(Work to be completed)
List every person named in the text on the protection of Aboriginal children, giving each person once.

(Text for analysis)
##########

Patrick Parkinson AM
The tragic death of five-year-old Kumanjayi Little Baby has led to vigorous debate about whether our policy settings are right in terms of protection of Aboriginal children. The NT government wants to amend the legislation. Prof. Megan Davis, an eminent Indigenous leader, and William Tilmouth, have responded in this newspaper by saying the real problem lies with government and the bureaucracy.
In my current work, writing expert reports in court cases concerning failures of the child protection system, I have to disagree. Yes, there are problems in the child protection system in every state and territory, and sometimes demonstrable failures; but there are also issues about the levels of violence and child abuse in Aboriginal communities that, for the sake of these children, we cannot ignore.
By all means, have another inquiry into the child protection system in the Northern Territory and see how it can be improved. Trial new, Aboriginal-led approaches as Mr Tilmouth argues. There may be issues specific to the Northern Territory, or to towns like Alice Springs, that require different methods of protecting children from grave harm.

##########

(Record extracts)
Co 5.423 3.789 -9.428
Co 9.822 3.784 -9.396
C 0.018 -1.74 -9.335
O 3.613 -6.045 -9.245
O 3.622 -1.607 -9.232
Bi 7.628 2.147 -9.154
O 3.656 9.227 -9.172
C 4.449 -10.102 -9.107
O 11.616 -1.604 -9.134
C 4.375 2.404 -9.143
C 4.375 5.167 -9.113
Bi 7.625 5.425 -9.147
Bi 7.617 -5.477 -8.962
C 4.382 -5.205 -9.038
C 4.387 -2.453 -9.032
C 10.852 -2.459 -8.974
Bi 7.623 -2.203 -8.953
O 3.599 1.555 -9.008
C 10.873 2.414 -9.048
C 4.407 10.086 -8.976
O 3.695 -9.242 -8.923
C 0.004 5.862 -8.867
O 3.602 6.011 -8.938
O 11.647 1.581 -8.828
C 0.047 -13.566 -8.737
Co 5.431 -3.832 -8.708
Co 9.804 -3.845 -8.687
O 0.144 -1.701 -8.189
O 1.999 -3.829 -7.769
C 5.606 -3.841 -6.961
C 1.371 -8.135 -6.924
O 5.378 -0.186 -6.945
O 9.885 -0.17 -6.888
C 1.396 0.598 -6.774
C 6.235 0.566 -6.753
Bi 1.631 3.813 -6.85
C 1.374 7.042 -6.804
O 2.239 -7.396 -6.729
C 9.014 0.575 -6.725
Bi 5.977 3.789 -6.697
C 2.009 -3.822 -6.611
O 2.267 -0.142 -6.6
O 2.226 7.804 -6.625
Co 7.619 1.608 -6.431
O 5.612 -3.847 -5.803
Co 2.186 -3.822 -4.865
C 3.235 -2.442 -4.551
Bi 0.01 -2.177 -4.608
O 3.973 1.585 -4.625
O 3.996 -1.592 -4.364
C 3.217 2.441 -4.442
Co 2.17 3.824 -4.129
O 2.233 0.157 -2.375
C 1.377 -0.601 -2.195

Zr in place of one Bi atom (Bi31C96Co32O96Zr, atomic moments summing to 0.7 μB), loosely relaxed in r2SCAN+rVV10:
256
Lattice="15.3142 0 -9.0336 0 -15.3142 -9.0336 0 15.3142 -9.0336" pbc="T T T"
Co 15.119 1.799 -24.896
C 13.751 0.729 -24.78
O 12.941 -0.096 -24.715
Co 13.13 -3.915 -22.98
Bi 15.304 -5.588 -22.729
O 11.403 1.657 -22.712
C 12.165 -2.486 -22.62
C 12.109 2.555 -22.504
Bi 15.174 5.654 -22.546
O 11.477 -1.587 -22.382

##########

(Solution for this task)
Patrick Parkinson AM, Kumanjayi Little Baby, Prof. Megan Davis and William Tilmouth.